There is a real taking involved in both scenarios, it’s just more complex than people make out. It’s not as simple as either “you have to leave the symbols alone, they’re strictly ours” or the legalistic “only an outright material or intellectual property theft, as defined by our laws, is a complaint with substance”.
 
i've been savaged and rode out of town by people who adhere to this nonsense. see, i'm in the process of writing a setting for role-playing games based on the mythologies and cultures of Bantu Africa. the only similar product on the market is called 'Nyambe' and it's a bastard pastiche of africa filtered through hollywood. i wanted to make something authentic, meaning i read hundreds of journal articles and created a nice set of references. what i didn't do is write a setting that would appeal to african-americans. i actually meant it to appeal to africans, though that's a pipe dream.

i hate all that shit. look at me and see white american - that's your problem. i'm not - i'm one of the People, you, looking at me, are one of the Notpeople, which is how all pre-agricultural societies look at things. i speak ghetto/prison slang fluently, in the right circumstances, because i spent two years in a world where 'nigga' is a pronoun. i fly a confederate flag redone in the red, gold and green of mother africa, because everything good about the south came from africa. fuck, my granddad was high yella, he lied and claimed indian to marry a white woman, but 23andme fixed that. i don't have a lot of patience for american blacks claiming africa - especially when i know more about it in my little finger than they will every know. dammit, i speak swahili.

i also speak japanese, can quote oodles of japanese poetry and know vast amounts about buddhism. do japanese people give me slack about that? iii-e. they love it. were i to set up a mini shinto shrine in my house and ask my japanese prof to help me, she'd think it cute because she knows YOU CAN'T OWN A CULTURE.

people confuse their cultural identity with their own identity constructs until it seems to them when you take something from their culture, you are robbing them. this is nonsense - buddhism calls it suffering due to attachment to ideas.
 
I personally don't see it as cultural appropriation unless one is using the other's culture to make a profit at the expense of the other one. The best example I've read about was a white dress designer who tried to copyright a native American pattern for her own. The tribe sued and won and that was a good thing.

I spoke about this issue with a young black friend of mine.

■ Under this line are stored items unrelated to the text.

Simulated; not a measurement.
{"formula": "Sr2CuO2Cl", "space_group": "R-3m", "property": "large polarons", "method": {"name": "r²SCAN, by Fröhlich's model and Feynman's solution of it, from the band masses, the Born charges and the vibrations at Γ", "program": "dft", "known_error": "In our tests on six simple semiconductors and halides, the electrons' coupling lay within 20% of the value that follows from measurements in five (listed by Devreese, arXiv:cond-mat/0004497) and was half of it in CuCl (whose measured phonon we took from memory), and holes, edges of d or f bands and compounds of Pb, Bi or Po weren't tested."}, "notes": ["Masses are in electron masses, at the polar phonons' energy from each band edge, and α is the Fröhlich coupling. The model leaves out short-range forces, which can trap a carrier whatever its α.", "Here k is in the reciprocal vectors of the cell that is given.", "The remaining notes are on the crystal's structure and ground state.", "r²SCAN puts Cu's and Ag's filled d levels too high, so such a compound's gap is typically 0.8 to 1.5 eV too narrow, and can close."], "caution": "Some of these results are doubtful; see the notes after them.", "values": {"electron_frohlich_coupling": 2.51, "electron_polaron_binding_meV": 93, "electron_polaron_mass_m_e": 1.1, "hole_frohlich_coupling": 13.6, "hole_polaron_binding_meV": null, "hole_polaron_mass_m_e": null, "mean_longitudinal_polar_phonon_meV": 36}, "structure": {"cell": {"a": 4.012, "c": 27.456}, "sites": [["Sr", "6c", 0, 0, 0.2441], ["Cu", "3a", 0, 0, 0], ["O", "6c", 0, 0, 0.0653], ["Cl", "3b", 0, 0, 0.5]], "relaxed_in": "r²SCAN", "starting_structure": "a measured one from the Crystallography Open Database"}, "ground_state": {"method": "r²SCAN", "program": "dft", "energy_above_hull_meV_per_atom": 0, "magnetic_order": "none"}, "notes_on_the_results": {"notes": ["ε∞ is 3.48 and ε₀ is 7.35, and 1/ε∞ − 1/ε₀, as a mean over directions, is 0.152. The longitudinal polar modes that screen most lie between 20 and 52 meV.", "Electrons, at Γ: the conductivity mass is 0.68, and α uses ⟨√m⟩² = 0.68. Summed over the polar modes, α is 2.51, and with a mean phonon of 36 meV the length √(ħ/2mω) is 12.5 Å. The polaron is bound by 93.0 meV, and its mass is 1.1. Another valley at the zone-boundary point k = (0.5, 0, 0.5), 0.07 eV further from the gap, is left out.", "Holes, at the zone-boundary point k = (0.5, 0, 0.5): the conductivity mass is 12, and α uses ⟨√m⟩² = 19. Summed over the polar modes, α is 13.58, and with a mean phonon of 36 meV the length √(ħ/2mω) is 2.3 Å. The polaron is bound by 810 meV, and its mass is 43000. With the band's anisotropy, the coupling is taken to add to the polaron's mass as α = 21.06 would in a round band. By direction and band, the masses run from about 4.6 to 190 or more, so one mass stands for them only roughly. The polaron's binding and mass count as no value, since so strongly coupled a carrier may well trap itself and hop, which a large polaron's model doesn't describe.", "The remaining notes are on the crystal's structure and ground state.", "The crystal's relaxation began in space group P3_121 with 18 atoms in the primitive cell, and ended within 0.03 Å of the higher symmetry of space group R-3m."]}, "run_times": {"this_property": ["r²SCAN DFPT Γ-point phonons, permittivity and Born charges with their ground state (6 atoms, 121 k-points, further k-points of its own for the field's response): 21 s on 4 vCPUs (Intel Xeon 6975P-C).", "r²SCAN single point with band energies, 4 runs (6 atoms, 100 k-points): from 6 s (bands at 5 k-points) to 13 s (bands at 98 k-points) on 4 vCPUs (AMD EPYC), summing to 35 s.", "Together these used 3.7 vCPU-minutes."]}}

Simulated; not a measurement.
{"formula": "Ag2CdGeTe3Se", "space_group": "Cm", "property": "point defect", "of": {"defect": "Ge vacancy"}, "method": {"name": "HSE06 supercell at one k-point, with the atoms held where r²SCAN+rVV10 left them after a search in PBEsol, and corrected for its size", "program": "VASP 6.6.1, with our DFT code for the band gap and the permittivities, and pydefect 0.10.1 for the correction", "known_error": "This sort of defect wasn't checked systematically, but donors' levels deeper than 0.1 eV were 0.3 eV from measured ones on average, and anion vacancies' 0.5 eV."}, "notes": ["The remaining notes are on the crystal's structure and ground state.", "The ground state's two gaps alone don't show whether spin–orbit coupling has inverted the bands.", "r²SCAN+rVV10 puts Cu's and Ag's filled d levels too high, so such a compound's gap is typically 0.6 to 1.1 eV too narrow, and can close.", "With spin–orbit coupling a gap in r²SCAN+rVV10 is usually too narrow, unless the bands are inverted, so it needn't be nearer the real one than the gap without."], "caution": "Some of these results are doubtful; see the notes after them.", "structure": {"cell": {"a": 8.714, "b": 8.848, "c": 7.561, "beta": 124.39}, "sites": [["Ag", "4b", 0, 0.2339, 0], ["Cd", "2a", 0.5094, 0, 0.4776], ["Ge", "2a", 0.0196, 0, 0.4802], ["Te", "2a", 0.6554, 0, 0.2217], ["Te", "4b", 0.1229, 0.234, 0.7317], ["Se", "2a", 0.1312, 0, 0.2537]], "relaxed_in": "r²SCAN+rVV10", "starting_structure": "a calculated one from the Open Quantum Materials Database"}, "values": {"host_band_gap_eV": 0.64}, "ground_state": {"method": "r²SCAN+rVV10", "program": "our DFT code", "energy_above_hull_meV_per_atom": 27, "magnetic_order": "none"}, "notes_on_the_results": {"notes": ["Charges from +2 to −4 were calculated, in a supercell of 48 atoms whose images lie 11.6 Å apart. There, at one mean-value k-point, away from Γ, VASP relaxed 48 defect structures with PBEsol, and then, with r²SCAN+rVV10, the best at each charge that the defect held. A relaxation stops, often at its first step in the second functional, once it is predicted to gain under 4 meV more in the first or 8 meV in the second, and that gain is counted. One that runs out of steps may have up to 50 meV left. The size correction (after Kumagai and Oba) uses a static permittivity of 11.3 to 12.0 by axis, from our DFT code's perturbation theory with r²SCAN. That functional gives this crystal a direct gap of only 0.30 eV, so the permittivity is a rough one, from a coarse k-mesh that avoids the points of high symmetry.", "VASP then ran HSE06 on six of the defect's structures and on the perfect cell, with the atoms held. Those are the states that were stable in r²SCAN or might become so, and the hybrid hasn't tested any other charge. The valence-band top is the perfect cell's highest level, moved by r²SCAN's step from its k-point to the true top, and the gap of 0.6 eV is HSE06's by our DFT code. These values leave out spin–orbit coupling, which narrows the ground state's gap by 0.11 eV.", "The study in r²SCAN has these doubts. The closed shell at a charge of 0 came out unstable beside a stable open one, from whose structure it wasn't started. So a lower form or spin of it may have been missed, and its energy and levels aren't settled. That charge may be the lowest in mid-gap, so the energy there isn't settled. The hybrid ran only on its structures, so a level beside a charge of 0 isn't settled here either.", "As the Fermi level rises through the gap, the defect's charge seems to go from +2 to +1, then −1. (+2/+1) lies 0.39 eV above the valence-band top and 0.25 eV below the conduction-band bottom. (+1/−1) isn't settled: at a charge of 0, a further electron may well be held like the one before it, but this method can't show by how much. Whatever that state's energy, the charges +1 and −1 cross 0.62 eV above the valence-band top and 0.02 eV below the conduction-band bottom, so the donor level is at least that deep. The charge of −1 may not be stable at all, since the state at a charge of 0 may lie lower.", "Counting from the valence-band top, the study from r²SCAN+rVV10's energies, in the same gap, has (+2/−1) at 0.25 eV. Not all of that study's levels are settled.", "At a charge of −1, with one unpaired electron and 39% of the atoms' spin on one Te, its nearest Se (at first 2.40 Å away) moves about 0.05 Å inwards, and its 3 nearest Te (at first 2.61 Å away) move by up to 0.9 Å inwards, and two Te have formed a bond of 3.18 Å. At a charge of +1, with one unpaired electron and 73% of the atoms' spin on one Se and two Te, one Te atom nearby moves 2.6 Å, into the empty site, and then has 1 Se at 2.76 Å and 2 Te at 2.83 to 2.86 Å. At a charge of +2, one Te atom nearby moves 2.4 Å, into the empty site, and then has 1 Se at 2.58 Å and 2 Te at 2.81 to 2.83 Å.", "At a charge of +2, 0 and −2 at least one starting structure didn't settle, or rearranged the whole cell, and is left out. At a charge of −2 or above, the vacancy's holes can bond the anions around it in many ways. So further starting structures brought those anions together, or moved one towards the empty site. The most promising new structures, if any, were also relaxed in r²SCAN+rVV10, and count where it finds them clearly lower. A still lower one isn't ruled out. Not every starting structure settled in the search for a distortion that traps a hole at a charge of −2, so a lower state at a charge of −1 may have been missed.", "These further numbers aren't settled. By HSE06's own states, at +2, +1, 0, −1, −2 and −3, (+1/0) lies 0.65 eV inside the conduction band.", "At a charge of +1 and +2 it has in effect become Te on Ge's site beside a vacancy of Te. No barrier to that change was calculated, so a plain vacancy may persist, with other levels. Only the nearest neighbours are listed, so longer bonds may be left out."]}, "run_times": {"this_property": ["Our DFT code, r²SCAN single point, 2 runs (8 atoms): 9 s (36 k-points) and 26 s (180 k-points) on 4 vCPUs (AMD EPYC).", "Our DFT code, r²SCAN single point with band energies (8 atoms, 100 k-points, bands at 147 k-points): 17 s on 16 vCPUs (AMD EPYC).", "Our DFT code, r²SCAN single point with band energies, 3 runs (8 atoms): from 18 s (75 k-points, bands at 4 k-points) to 22 s (100 k-points, bands at 30 k-points) on 4 vCPUs (AMD EPYC), summing to 59 s.", "Our DFT code, HSE06 single point with band energies, 2 runs (8 atoms, 75 k-points): 2.5 min (bands at 3 k-points) and 5.2 min (bands at 5 k-points) on 16 vCPUs (AMD EPYC).", "Our DFT code, HSE06 single point (8 atoms, 75 k-points): 2.1 min on 16 vCPUs (AMD EPYC).", "Our DFT code, r²SCAN DFPT permittivity and Born charges with their ground state (8 atoms, 32 k-points): 3.3 min on 16 vCPUs (AMD EPYC).", "Our DFT code, r²SCAN DFPT Γ-point phonons with their ground state (8 atoms, 32 k-points): 12 min on 16 vCPUs (AMD EPYC).", "pydefect, finite-size charge corrections, 50 runs: 2 to 4 s each on 4 vCPUs, summing to 2.1 min.", "Its runs, timed or not, include those on the perfect crystal, and the semilocal search for the defect's structures."]}}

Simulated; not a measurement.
{"reaction": "ZrCl4 + AlH3 → ZrHCl3 + AlH2Cl", "what": "Exchange of ligands in the gas: Cl on Zr changes places with H on the Al of AlH3.", "about": "One reaction of two uncharged molecules in the gas. The first is a precursor for atomic layer or chemical vapour deposition, a fragment of one or the product of its earlier exchanges, and the other a co-reactant, etchant, by-product or radical that it may meet. Such reactions run where doses overlap, and are only analogues of those on a surface. The reaction was listed by rule, so the same pair may react faster in another way, and its molecules may never have been made. Each is taken as a monomer, though some, such as BH3 and many of Al's, dimerise. Formulas show which atoms are joined, and no multiple bonds.", "method": {"program": "PySCF 2.15.1, in Gaussian basis sets with density fitting. Elements beyond Kr have scalar-relativistic core potentials, and lighter ones no relativity.", "search": "The learned potential OrbMol-v2 searched each molecule's shapes, conformers and spins. It sought the path from random guesses with the bonds half made, and by drawing the free molecules together, and followed each saddle down on both sides. Isomers of one complex are taken to interconvert freely.", "structures": "The lowest few forms of each molecule and the lowest path's saddles were relaxed in ωB97X-D3(BJ), in def2-TZVP with def2-SVP on C and H. So were that path's intermediates, and the reactants' complex and the deepest one where the potential binds them by over 34 kJ/mol, in one whole spin. That functional also gave the harmonic vibrations (by finite differences), the dipoles, the Hirshfeld charges and the Mayer bond orders.", "energies": "Single points on those structures in def2-TZVPD, with no counterpoise correction. ωB97M-V is the main method, and each molecule has the spin that is lowest in it. Open shells are unrestricted, and so is a singlet saddle or d complex where ωB97X-D3(BJ) finds that lower. Those states were tested for stability only in that functional, from which the others start. r²SCAN has no exact exchange, and usually puts barriers too low. Spin–orbit coupling is left out, but for the levels of free O, OH and halogen atoms, which are from separate first-order PBE0 runs in our DFT code.", "CCSD(T)": "On restricted Hartree–Fock orbitals with a frozen core, in def2-TZVPP, plus MP2's change on going to def2-QZVPP. It isn't extrapolated to a complete basis. Transition metals' outer s and p shells, and the d shells of Ga to Br and In to I, are correlated in these valence bases with no counterpoise correction, which overbinds their saddles and complexes (by 9 to 26 kJ/mol, or 16 to 39%, in three tests in MP2).", "thermal_terms": "Ideal gases at 1 bar, of rigid rotors with unscaled harmonic vibrations, each in one conformer. The entropy of modes under about 100 cm⁻¹ is damped by Grimme's formula. All the methods share these terms.", "rates": "Transition-state theory from the free reactants over each saddle, with Eckart's tunnelling. That is in series with their meeting, as hard spheres 5 Å across, and with the products' parting, by detailed balance with such a meeting (or for a single product, with its falling apart at kT/h). They're forward rates, in the limit of high pressure, with any complex in a steady state. An error of 10 kJ/mol changes one eightfold at 300 °C. The shared entropies' error can be tenfold too, and isn't in the spread."}, "known_errors": ["Against measurements on small molecules, ωB97M-V missed three of our five marks. Its reaction enthalpies are off by 7 kJ/mol on average (8%) in 27 cases with no transition metal, which passed, and by 20 (24%) in 14 with one, which missed. Its 16 rates of abstraction are off threefold on average, which passed. Its 12 other rates are off twentyfold, and their changes between like cases by 106%, which missed. The worst are its only two of transition metals: Ti(NMe2)4 with NH3 is ten million times too slow, for no known reason, and Fe(CO)4 with H2, which changes spin, 20,000 times too fast. Its 20 activation energies are off by 7 kJ/mol (42%), which missed. In that order CCSD(T), which lacks that Ti case, is off by 6%, 16%, elevenfold, eightfold and 21%. Four more cases have no calculated rate. Nearly all the rates are of silanes and germanes, and none is of Mo, W, Ru, Rh or Ir, nor of an exchange between centres, a silylation, an addition to an oxo or a transfer of O.", "In 47 random cases with a rate, most of them small, a separate search from other random starts gave one over ten times higher in 1 (2%), by 300,000 times, and over ten times lower in 2."], "molecules": {"ZrCl4": {"spin": "singlet", "reacting_bonds": ["Zr–Cl 2.31 Å, order 1.12"], "charges_e": ["Zr +0.63"], "dipole_D": 0.01, "symmetry_number": 12}, "AlH3": {"spin": "singlet", "reacting_bonds": ["Al–H 1.59 Å, order 0.95"], "charges_e": ["Al +0.49"], "dipole_D": 0.0, "symmetry_number": 6}, "ZrHCl3": {"spin": "singlet", "reacting_bonds": ["Zr–H 1.82 Å, order 0.98"], "charges_e": ["Zr +0.64"], "dipole_D": 0.07, "symmetry_number": 3}, "AlH2Cl": {"spin": "singlet", "reacting_bonds": ["Al–Cl 2.10 Å, order 1.18"], "charges_e": ["Al +0.52"], "dipole_D": 1.3, "symmetry_number": 2}}, "reaction_enthalpy_at_298_K_kJ_mol": {"ωB97M-V": 31.6, "PW6B95-D3(BJ)": 37.6, "PBE0-D3(BJ)": 38.1, "r²SCAN-D4": 39.7, "CCSD(T)": 37.7, "range": "8.1 kJ/mol, 22% of their mean size", "signs": "agree"}, "of_which_zero_point_kJ_mol": 2.2, "reaction_entropy_at_298_K_J_mol_K": 27.7, "ωB97M-V_reaction_free_energy_at_1_bar_kJ_mol": {"100 °C": 21.1, "200 °C": 18.0, "300 °C": 14.8, "400 °C": 11.6}, "paths": [{"whole_spin": "singlet", "tries": 64, "path": "The lowest found. A lower one may exist.", "stages": [{"no_barrier": "On the potential the free reactants can fall together into an intermediate with both the old and the new bonds with no barrier. ωB97X-D3(BJ) single points at 23 places on that approach, from +0 to -121 kJ/mol over those molecules in their lowest spins, show none over 4 kJ/mol, though one between two of them wouldn't show, and that functional and basis tend to bind more than ωB97M-V does."}, {"no_barrier": "On the potential the free products can fall together into an intermediate with both the old and the new bonds with no barrier. ωB97X-D3(BJ) single points at 22 places on that approach, from +0 to -163 kJ/mol over those molecules in their lowest spins, show none over 4 kJ/mol, though one between two of them wouldn't show, and that functional and basis tend to bind more than ωB97M-V does."}], "lowest_complexes_found": [{"what": "an intermediate with both the old and the new bonds", "enthalpy_over_the_free_reactants_at_298_K_kJ_mol": {"ωB97M-V": -101.5, "PW6B95-D3(BJ)": -111.2, "PBE0-D3(BJ)": -107.6, "r²SCAN-D4": -104.4, "range": "9.7 kJ/mol, 9% of their mean size", "signs": "agree"}, "entropy_at_298_K_J_mol_K": -142.8, "parting": ["Zr–Cl 2.70 Å, order 0.38", "Al–H 1.66 Å, order 0.60"], "forming": ["Zr–H 2.11 Å, order 0.34", "Al–Cl 2.20 Å, order 0.85"], "other_bonds_between_the_two": ["Zr–Al 2.74 Å, order 0.40", "Zr–H 2.11 Å, order 0.34"], "charge_on_the_first_reactants_atoms_e": -0.1}]}], "rates": {"no_saddle": "The methods enter only by the reaction's free energy, so their agreement says nothing of the rate's error.", "°C": [100, 200, 300, 400], "log10_rate_constant_cm3_per_molecule_and_s": {"ωB97M-V": [-12.4, -11.4, -10.8, -10.3], "PW6B95-D3(BJ)": [-13.3, -12.1, -11.3, -10.8], "PBE0-D3(BJ)": [-13.4, -12.1, -11.3, -10.8], "r²SCAN-D4": [-13.6, -12.3, -11.5, -10.9], "CCSD(T)": [-13.3, -12.1, -11.3, -10.8], "range": [1.2, 0.9, 0.7, 0.6]}, "ωB97M-V_log10_chance_per_collision": [-3.1, -2.1, -1.5, -1.1], "ωB97M-V_limited_at_300_°C_by": "the products' parting, so this is only a ceiling, and the need to line up can make the real rate far lower"}, "run_times": ["search over shapes, conformers and spins, with the learned potential OrbMol-v2, 4 runs (4 to 5 atoms): 13 to 15 s each on 4 vCPUs (Intel Xeon).", "ωB97X-D3(BJ) relaxations and vibrations, and single points in four functionals, in PySCF, 2 runs (5 atoms): 91 to 164 s each on 8 vCPUs (AMD EPYC).", "ωB97X-D3(BJ) relaxations and vibrations, and single points in four functionals, in PySCF, 2 runs (4 atoms): 15 to 25 s each on 4 vCPUs (AMD EPYC).", "search for a reaction's path, with the learned potential OrbMol-v2 (9 atoms): 99 s on 16 vCPUs (Intel Xeon).", "ωB97X-D3(BJ) single points along a path, in PySCF, 2 runs (9 atoms): 195 to 211 s each on 8 vCPUs (AMD EPYC).", "ωB97X-D3(BJ) relaxation of a complex, its vibrations, and single points in four functionals, in PySCF (9 atoms): 376 s on 8 vCPUs (AMD EPYC).", "CCSD(T) in a triple-zeta basis, and MP2 in that and a quadruple-zeta one, in PySCF, 2 runs (5 atoms): 118 to 273 s each on 8 vCPUs (AMD EPYC).", "CCSD(T) in a triple-zeta basis, and MP2 in that and a quadruple-zeta one, in PySCF, 2 runs (4 atoms): 7 to 17 s each on 4 vCPUs (AMD EPYC)."]}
["O", 0.6275, 0.1409, 0.9842], ["Ti", 0.3832, 0.1443, 0.5826], ["O", 0.049, 0.2211, 0.5501], ["O", 0.8762, 0.3764, 0.985], ["O", 0.5109, 0.6862, 0.5569], ["O", 0.6895, 0.8124, 0.5667], ["O", 0.4418, 0.2798, 0.8496], ["O", 0.3783, 0.2229, 0.7785], ["Ti", 0.2642, 0.2717, 0.8246], ["Ti", 0.4976, 0.1159, 0.8154], ["O", 0.7263, 0.5026, 0.5469], ["O", 0.4909, 0.3248, 0.9563], ["O", 0.2298, 0.0958, 0.8306], ["O", 0.577, 0.0151, 0.4807], ["O", 0.563, 0.195, 0.7184], ["O", 0.0186, 0.634, 0.6894], ["O", 0.6543, 0.155, 0.8096], ["O", 0.8584, 0.3354, 0.5945], ["O", 0.0281, 0.8424, 0.8698], ["O", 0.056, 0.4964, 0.4978], ["O", 0.3316, 0.2852, 0.6924], ["O", 0.3871, 0.8968, 0.6995], ["O", 0.1553, 0.8402, 0.6654], ["O", 0.179, 0.9852, 0.9447], ["In", 0.6593, 0.0744, 0.5355], ["O", 0.8797, 0.3712, 0.4598], ["Ti", 0.8678, 0.4975, 0.5853], ["O", 0.5168, 0.6972, 0.9545], ["In", 0.5495, 0.5101, 0.9331], ["O", 0.6922, 0.9191, 0.7171], ["O", 0.2256, 0.2643, 0.889], ["O", 0.0534, 0.515, 0.5905], ["In", 0.5142, 0.9086, 0.9149], ["O", 0.2597, 0.0391, 0.554], ["O", 0.345, 0.7219, 0.8057], ["O", 0.3811, 0.3721, 0.4557]]}, "definitions": "The barrier for holes is the channel's valence edge less the insulator's, and that for electrons is the insulator's conduction edge less the channel's. By our own rule, the glass's valence edge passes over one filled level for every 20 anions, which in oxides usually puts it 0.2 to 0.7 eV under the highest, and with nitrogen can put it further. Its conduction edge passes over up to as many empty levels that are spread over fewer than ten atoms.", "notes_on_the_results": {"why_null": "Most of this design's stacks have no gap, so charge can cross their interfaces and pin the line-up. The mean barriers are left null, as are those of each stack with no gap."}, "run_times": ["r²SCAN and HSE06 on the channel's crystal in our DFT code (8 atoms): 26 s on 16 vCPUs (Intel Xeon).", "melt, quench and vibrations of the glass with PET-MAD, 6 runs (110 atoms): 2,303 to 4,123 s each on 4 vCPUs (AMD EPYC).", "r²SCAN relaxation of the glass in our DFT code, 6 runs (110 atoms): 194 to 642 s each on 16 vCPUs (AMD EPYC).", "levels of the glass in our DFT code, once with HSE06 and twice with dielectric-dependent PBE0, 6 runs (110 atoms): 297 to 494 s each on 16 vCPUs (AMD EPYC).", "melt and quench of the insulator on the channel with PET-MAD, 10 runs (225 atoms): 686 to 1,303 s each on 16 vCPUs (AMD EPYC, Intel Xeon).", "r²SCAN relaxation of the stack in our DFT code, 10 runs (225 atoms): 194 to 489 s each on 16 vCPUs (AMD EPYC, Intel Xeon)."]}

She told me it works both ways and she didn't have a problem with it. I guess that means it's okay for her to straighten her hair and it's okay for me to wear tight little braids like Bo Derek did in that stupid movie. Something like that. :D My friend looks much better with straight hair than I ever would with little braids. The thing is that cultures have always borrowed things from each other, so other than my first example, it's stupid to claim cultural appropriation.

When it comes to slang, many slang words have been used over the past couple of centuries by different cultures, so imo, no culture owns language. When something goes mainstream, I don't think it can be seen as cultural appropriation. I live in a small city that is about 50% black, so I see many things that may have originated in black culture that are now mainstream. That to me is cultural appreciation and I'm sorry that some people are so sensitive that they feel as if someone has stolen their culture.

Sometimes I long for the 60s when it was cool to wear Afro centric styles, even if you were white. A few of the styles went mainstream. Back then, it was considered more of a compliment than an insult. The word cool as a slang word from black cool jazz is a perfect example. The word went mainstream and everybody started to use it. I'm cool with that. :tonguea:

It's good to have discussions with people from other cultures and get their opinions and try to understand if and why they feel insulted when someone enjoys something that may have originally been part of their culture.